While a polarizing ‘war of ideas’ accompanied the shift from the Keynesian welfare state to the neoliberal market society in most Western European countries, the impression in the Netherlands is that neoliberalism is an Anglo-American project, alien to the consensual, moderate and pragmatic political tradition of the Netherlands.

‘Government intervention’. Burgerrecht, May 1957.

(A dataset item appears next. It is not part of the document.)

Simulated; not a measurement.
{"formula": "V6FeCo", "space_group": "P4/mmm", "property": "optical response and colour of a metal", "method": {"name": "r²SCAN", "program": "dft", "known_error": "In our tests on 21 metals, its reflectance near 633 nm missed the measured one by 4 percentage points in the median, but by 19 to 28 in copper, TiN and AuAl₂, and in an earlier test by 38 in VN."}, "notes": ["The spectrum is that of independent particles, without local fields or spin–orbit coupling. The free electrons' damping isn't calculated, but taken as 0.1 eV. The transitions between bands are smeared by 0.1 eV, and their lifetimes, which would smooth peaks and dips, are left out.", "A reflectance is a flat surface's at normal incidence, and the colour is that of its mirror reflection in daylight. They and ε are means over polarisations. The film is free-standing and has that mean ε, and the sunlight is AM1.5G. The sphere is far smaller than the wavelength, and a value for a range is a mean over photon energy.", "These are the figures of the magnetic order that is given, and can change much with that order. The plasma energy and colour can be far off if the moments are false.", "The lowest plasmon is taken as the first energy at which ε₁ rises through zero with an ε₂ under 2, or under 5 if that zero is sharp. The strongest peak of energy loss can lie far higher. Over 8 eV ε₁ often grazes zero, so the plasmon can be many eV wide, and another zero could have counted. Its energy hasn't been tested against measurement.", "The remaining notes are on the crystal's structure and ground state.", "r²SCAN puts the magnetic metals Cr, Fe and Co too low in energy beside many of their compounds, so one that has been made can seem unstable, most of all where that element is among its competing phases.", "r²SCAN can give a metal moments that are too large, or that the real one lacks, and can choose the wrong order."], "caution": "The crystal's structure or ground state is in some doubt; see the notes after the results.", "structure": {"cell": {"a": 4.127, "c": 5.838}, "sites": [["V", "1a", 0, 0, 0], ["V", "1d", 0.5, 0.5, 0.5], ["V", "4i", 0, 0.5, 0.2492], ["Fe", "1b", 0, 0, 0.5], ["Co", "1c", 0.5, 0.5, 0]], "relaxed_in": "r²SCAN", "starting_structure": "a calculated one from the Open Quantum Materials Database"}, "values": {"unscreened_plasma_energy_of_free_electrons_eV": 3.8, "least_unscreened_plasma_energy_over_polarisations_eV": 3.65, "polarisation_of_plasmon_and_onset": "along c", "lowest_plasmon_eV": 10.36, "interband_onset_eV": null, "reflectance_percent": {"450 nm": 63, "550 nm": 64, "633 nm": 68, "650 nm": 67}, "permittivity_at_633_nm": {"ε1": -7.4, "ε2": 41}, "interband_ε2": {"0.5 eV": 103, "0.75 eV": 77, "1 eV": 64, "1.25 eV": 49, "1.5 eV": 41, "2 eV": 39, "3 eV": 21, "5 eV": 10}, "plasmonic_quality_−ε1/ε2_at_633_nm": 0.18, "colour_CIELAB": {"L*": 84, "a*": 1, "b*": 2, "C*": 2}, "sunlight_absorbed_by_an_opaque_piece_percent": 34, "daylight_through_a_10_nm_film_percent": 12, "width_of_hyperbolic_range_eV": 0.0, "absorption_of_a_small_sphere_in_water_um2_per_um3": {"400 to 700 nm": 9.4, "700 to 1350 nm": 3.1}, "mean_interband_ε2_from_800_to_2500_nm": 64}, "ground_state": {"method": "r²SCAN", "program": "dft", "energy_above_hull_meV_per_atom": 55, "magnetic_order": "ferrimagnetic", "kind_of_order_is_decided_in_this_method": false}, "notes_on_the_results": {"notes": ["The free electrons' plasma energy is 3.80 eV (3.7 across c and 4.1 along c). The plasmon is given for light polarised along c, where the crystal conducts best. That polarisation's ε₁ first rises through zero at 1.46 eV, but with an ε₂ of 40 that is too damped to count as a plasmon. The lowest zero that is sharp, or has little loss, is the plasmon at 10.36 eV.", "For light polarised along c, the ε₂ of the transitions between bands is already over 1 at 0.3 eV, the lowest energy that is looked at, so no onset is given. A clear window, in which it stays under 1 just above the plasmon, is looked for only where the plasmon lies under 5 eV.", "The absorption of a small sphere of it in water has no strong, clear peak between 0.5 and 5 eV, but rises to 38 μm² per μm³ by 5 eV. The sphere's plasmon needs ε₁ near −3.5 and a small ε₂.", "From 0.72 eV to 0.89 eV, ε₁ is negative for one polarisation and positive for another. But to count as hyperbolic it has to be larger in size than ε₂ in both, and no such range is 0.05 eV wide. Within that stretch it comes nearest at 0.80 eV, where ε is 2.2 + 78i across c and −6.7 + 76i along c.", "The remaining notes are on the crystal's structure and ground state.", "Another structure of this formula, one built by analogy with a form of V₆FeNi, in space group Pm-3, lies 51 meV per atom below the crystal.", "The magnetic order is undecided, since the lowest states are too close to rank with confidence."]}, "run_times": {"this_property": ["r²SCAN single point with independent-particle optics (8 atoms, 864 k-points, 130 bands, k·p interpolation between the k-points, spin-polarised): 6.1 min on 4 vCPUs (Intel Xeon)."]}}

The research project ‘Market Makers’ aims to contradict the conventional image of an Anglo-American neoliberalism with only late and limited impact in the Netherlands. It follows the lead of international historiography, which has traced a multifaceted range of national trajectories of neoliberalism in Western Europe, originating in the late 1940s. The project examines the specific character of the Dutch neoliberal movement from 1945 to 2002 as a ‘discourse coalition’, analytically subdivided in discourses, networks and policies. In doing so, it demonstrates how a neoliberal undercurrent in postwar Dutch society gradually mutated into a key influence on the policy paradigms of the 1980s and 1990s. This will enable us to explain the continuous postwar resistance against the welfare state, the remarkably radical transformation in the 1980s and 1990s of the Netherlands into one of the most liberalized European economies, and the paradoxical manifestation of Dutch neoliberalism in a depoliticized, consensual guise.

Internationally, the Dutch case provides a stepping stone towards a more systematic comparative conceptualization of different national trajectories of neoliberalism and accompanying pathways of institutional change. On a national level, the research provides depth to ongoing Dutch public debates on neoliberalism by demonstrating its long historical lineage, its nuanced complexity as well as its unexpectedly deep impact.